(Supplied text):
China’s Foreign Ministry said there were “certain people who want to use a series of damaging acts” to disturb the debate but still hoped it could proceed smoothly.
The ruling Communist Party’s official People’s Daily said in a front-page commentary that the vote was fundamentally about ensuring long-term prosperity and stability.
The proposed package, it added, was designed to be a broadly representative one all sides could accept while at the same time “reducing all sorts of risks universal suffrage could bring.”
“Looking around the world, some countries’ and regions’ universal suffrage systems are not in line with the actual situation on the ground, causing social chaos, economic hardship and difficulties too numerous to mention,” the paper said.
Beijing has tried to lobby Hong Kong’s 27 pro-democracy lawmakers to back the blueprint.
Those democrats, who hold a crucial one-third veto bloc in the 70-seat Legislative Council, have so far pledged to oppose what they call a “fake” democratic model.

(Instructions to follow):
According to the text on Hong Kong's vote, how many seats does the Legislative Council have?

(Records supplied):
TaMo8 (I4/mmm), tungsten replacing molybdenum (next to 6 Mo and 2 Ta), 1/24 substitution by r2SCAN -> lattice parameter a 9.502 Å, cell parameter along the c axis 3.167 Å, average nearest-neighbor distance at the 8-coordinate dopant site 2.742 Å, relative change in volume per atom 0.056 %
Y5Sc3As8 (R-3m) by PBEsol -> mean atomic volume 22.3 Å³ per atom
Na2TlPO4 (I-42m), (100) face, slab thickness = 8.4 Å by MACE-MPA-0 (machine-learned potential) -> surface energy γ 0.54 J/m2
Zr4NbGa3 (I4/mcm) by MACE-MPA-0 (machine-learned potential) -> compression modulus 106 GPa
MoCo5 (P-62m), (10-10) face, slab thickness = 15.1 Å by HSEsol -> magnetization M 1.53 μB per atom
Ti4NiAgAl6 (Imm2) by optB86b-vdW -> mean density of states in a window of roughly ±0.4 eV centred on EF 0.705 states/eV per atom
Fe5Pt4Pd (P2/m) by PBEsol -> E_form -0.17 eV per atom
In3As2Sb (P63mc), neutral antimony vacancy, simulation box of 36 atoms by PBEsol (remark: doubtful: the moment doesn't fit the electron count, so bands are partly filled on this k-mesh) -> net spin magnetic moment per cell 0.712 μB, largest atomic spin magnetic moment 0.062 μB
W6Mo (I4/mmm), (100) face, slab thickness = 7.9 Å by TASK -> theoretical energy gap 0.00 eV
Zr2IrCo (Cmcm) by MACE-MPA-0 (machine-learned potential) -> mean atomic volume 17.7 Å³ per atom
IrBiTe (P213), (001) surface, 13.0 Å film by HSE06 -> ionization energy 4.90 eV
W2NiP3 (C2/m) by HSE06 -> theoretical energy gap 0.00 eV
Ti3Ir2NiGa3 (P-62m), (10-10) face, slab thickness = 6.1 Å by HSE06 -> theoretical energy gap 0.00 eV
KTe3O6F (R-3), neutral fluorine vacancy, simulation box of 44 atoms by PBEsol (remark: doubtful: the moment doesn't fit the electron count, so bands are partly filled on this k-mesh) -> theoretical widest gap in the density of states around EF 2.060 eV, theoretical energy gap between occupied and unoccupied states 0.000 eV
ordered Cd0.4Hg0.6S0.4Te0.6 (R3m) by SevenNet-0 (machine-learned potential) (remark: without LO-TO splitting) -> highest phonon wavenumber at q = 0 (without LO–TO splitting) 253 cm⁻¹
CoCu8 (I4/mmm) by vdW-DF-C09 (remark: doubtful: it includes the strain energy of another functional's geometry) -> E_form 0.08 eV per atom
MnRuCoSn (F-43m) by PBEsol+SOC -> magnetization M 1.02 μB per atom
CrSeI (Pmmn), sheet, 2 layers by r²SCAN+rVV10 -> average distance from each atom to its closest neighbor 2.593 Å, distance between the outermost atomic planes 14.78 Å, mean layer spacing 8.743 Å
zinc-blende ZnSe (F-43m), Rh substituting for Zn, 1 in 16 by LDA -> net spin magnetic moment per cell 2.999 μB, largest atomic spin magnetic moment 1.548 μB
BaSrAl4O8 (Imm2), neutral H interstitial, 28-atom cell, from the pure elements by AM05 (remark: doubtful: it includes the strain energy of another functional's geometry) -> E_form 2.71 eV
BaPt4Si4 (I4/m) by LDA -> theoretical energy gap 0.00 eV
Zr2Ru3NiSiGe2 (Pm) by r2SCAN -> mean density of states in a window of roughly ±0.4 eV centred on EF 0.597 states/eV per atom, shear modulus (VRH average) 59.32 GPa, VRH Young's modulus 160.7 GPa, Poisson's ratio (Voigt–Reuss–Hill average) 0.355, longitudinal wave speed cL in a polycrystal 5.533 km/s, vt (polycrystal) 2.626 km/s
zinc-blende CdSe (F-43m), (110) face, slab thickness = 10.8 Å by r²SCAN+rVV10 -> theoretical minimum direct band gap 1.603 eV; vs measured: bulk CdSe (sphalerite, F-43m): band gap = 1.7 eV (300 K, direct)
ScHfGe4 (Amm2), (110) face, slab thickness = 8.0 Å by r2SCAN -> surface energy γ 1.30 J/m2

(Answer box):
70 seats